What this task involves: Decide whether each statement agrees with the MapReduce text below, answering yes or no and quoting the deciding words. (a) The framework takes care of grouping values by key; (b) the WordCount mapper makes use of the byte offset in the file; (c) the WordCount reducer totals the counts for each word.

Text excerpt:
BEGIN

The MapReduce Paradigm

Core Concept

All MapReduce programs follow this pattern:

INPUT → MAP → SHUFFLE & SORT → REDUCE → OUTPUT

Map Phase: Transform input records into intermediate key-value pairs Shuffle Phase: Group all values by key (framework handles this) Reduce Phase: Process each group to produce final output

Classic Example: WordCount

import org.apache.hadoop.conf.Configuration;
import org.apache.hadoop.fs.Path;
import org.apache.hadoop.io.IntWritable;
import org.apache.hadoop.io.LongWritable;
import org.apache.hadoop.io.Text;
import org.apache.hadoop.mapreduce.Job;
import org.apache.hadoop.mapreduce.Mapper;
import org.apache.hadoop.mapreduce.Reducer;
import org.apache.hadoop.mapreduce.lib.input.FileInputFormat;
import org.apache.hadoop.mapreduce.lib.output.FileOutputFormat;

import java.io.IOException;
import java.util.StringTokenizer;

public class WordCount {

    // Mapper: Splits lines into words, emits (word, 1)
    public static class TokenizerMapper
            extends Mapper<LongWritable, Text, Text, IntWritable> {

        private final static IntWritable one = new IntWritable(1);
        private Text word = new Text();

        @Override
        public void map(LongWritable key, Text value, Context context)
                throws IOException, InterruptedException {

            // key: byte offset in file (not used here)
            // value: one line of text

            StringTokenizer itr = new StringTokenizer(value.toString());
            while (itr.hasMoreTokens()) {
                word.set(itr.nextToken().toLowerCase());
                context.write(word, one);
                // Emits: ("hello", 1), ("world", 1), etc.
            }
        }
    }

    // Reducer: Sums up counts for each word
    public static class IntSumReducer
            extends Reducer<Text, IntWritable, Text, IntWritable> {

        private IntWritable result = new IntWritable();

        @Override
        public void reduce(Text key, Iterable<IntWritable> values,
                          Context context)
                throws IOException, InterruptedException {

            // key: a word
            // values: all counts for that word [1, 1, 1, ...]

            int sum = 0;
            for (IntWritable val : values) {
                sum += val.get();
            }

            result.set(sum);
            context.write(key, result);
            // Emits: ("hello", 42)

END

Given information:
BEGIN

At the r²SCAN+rVV10 level, a sheet of Au2SO4 [Fddd] (4 layers) shows an electron affinity of 4.33 eV.

At the MACE-MPA-0 (machine-learned potential) level, Rh4CuZnO8 [F-43m] shows a bulk modulus B of 158 GPa.

At the HSE06@PBE level, neutral antisite Se on the S sublattice (SeS) (site 5 of 5) in W4S5Se3 [P1] (24-atom cell) shows a calculated largest gap near EF of 1.301 eV and a calculated HOMO-LUMO energy gap ΔEHL of 1.301 eV.

At the PBE level, Ga incorporated on the Si sublattice (GaSi) (site 1 of 2) in MoSiC2 [P3m1] (12.5% Ga) shows a density of electronic states g(E) within roughly 0.4 eV on either side of the Fermi level of 0.409 states/eV per atom.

END

Exercise output:
(a) Yes: "Group all values by key (framework handles this)".
(b) No: "byte offset in file (not used here)".
(c) Yes: "Reducer: Sums up counts for each word".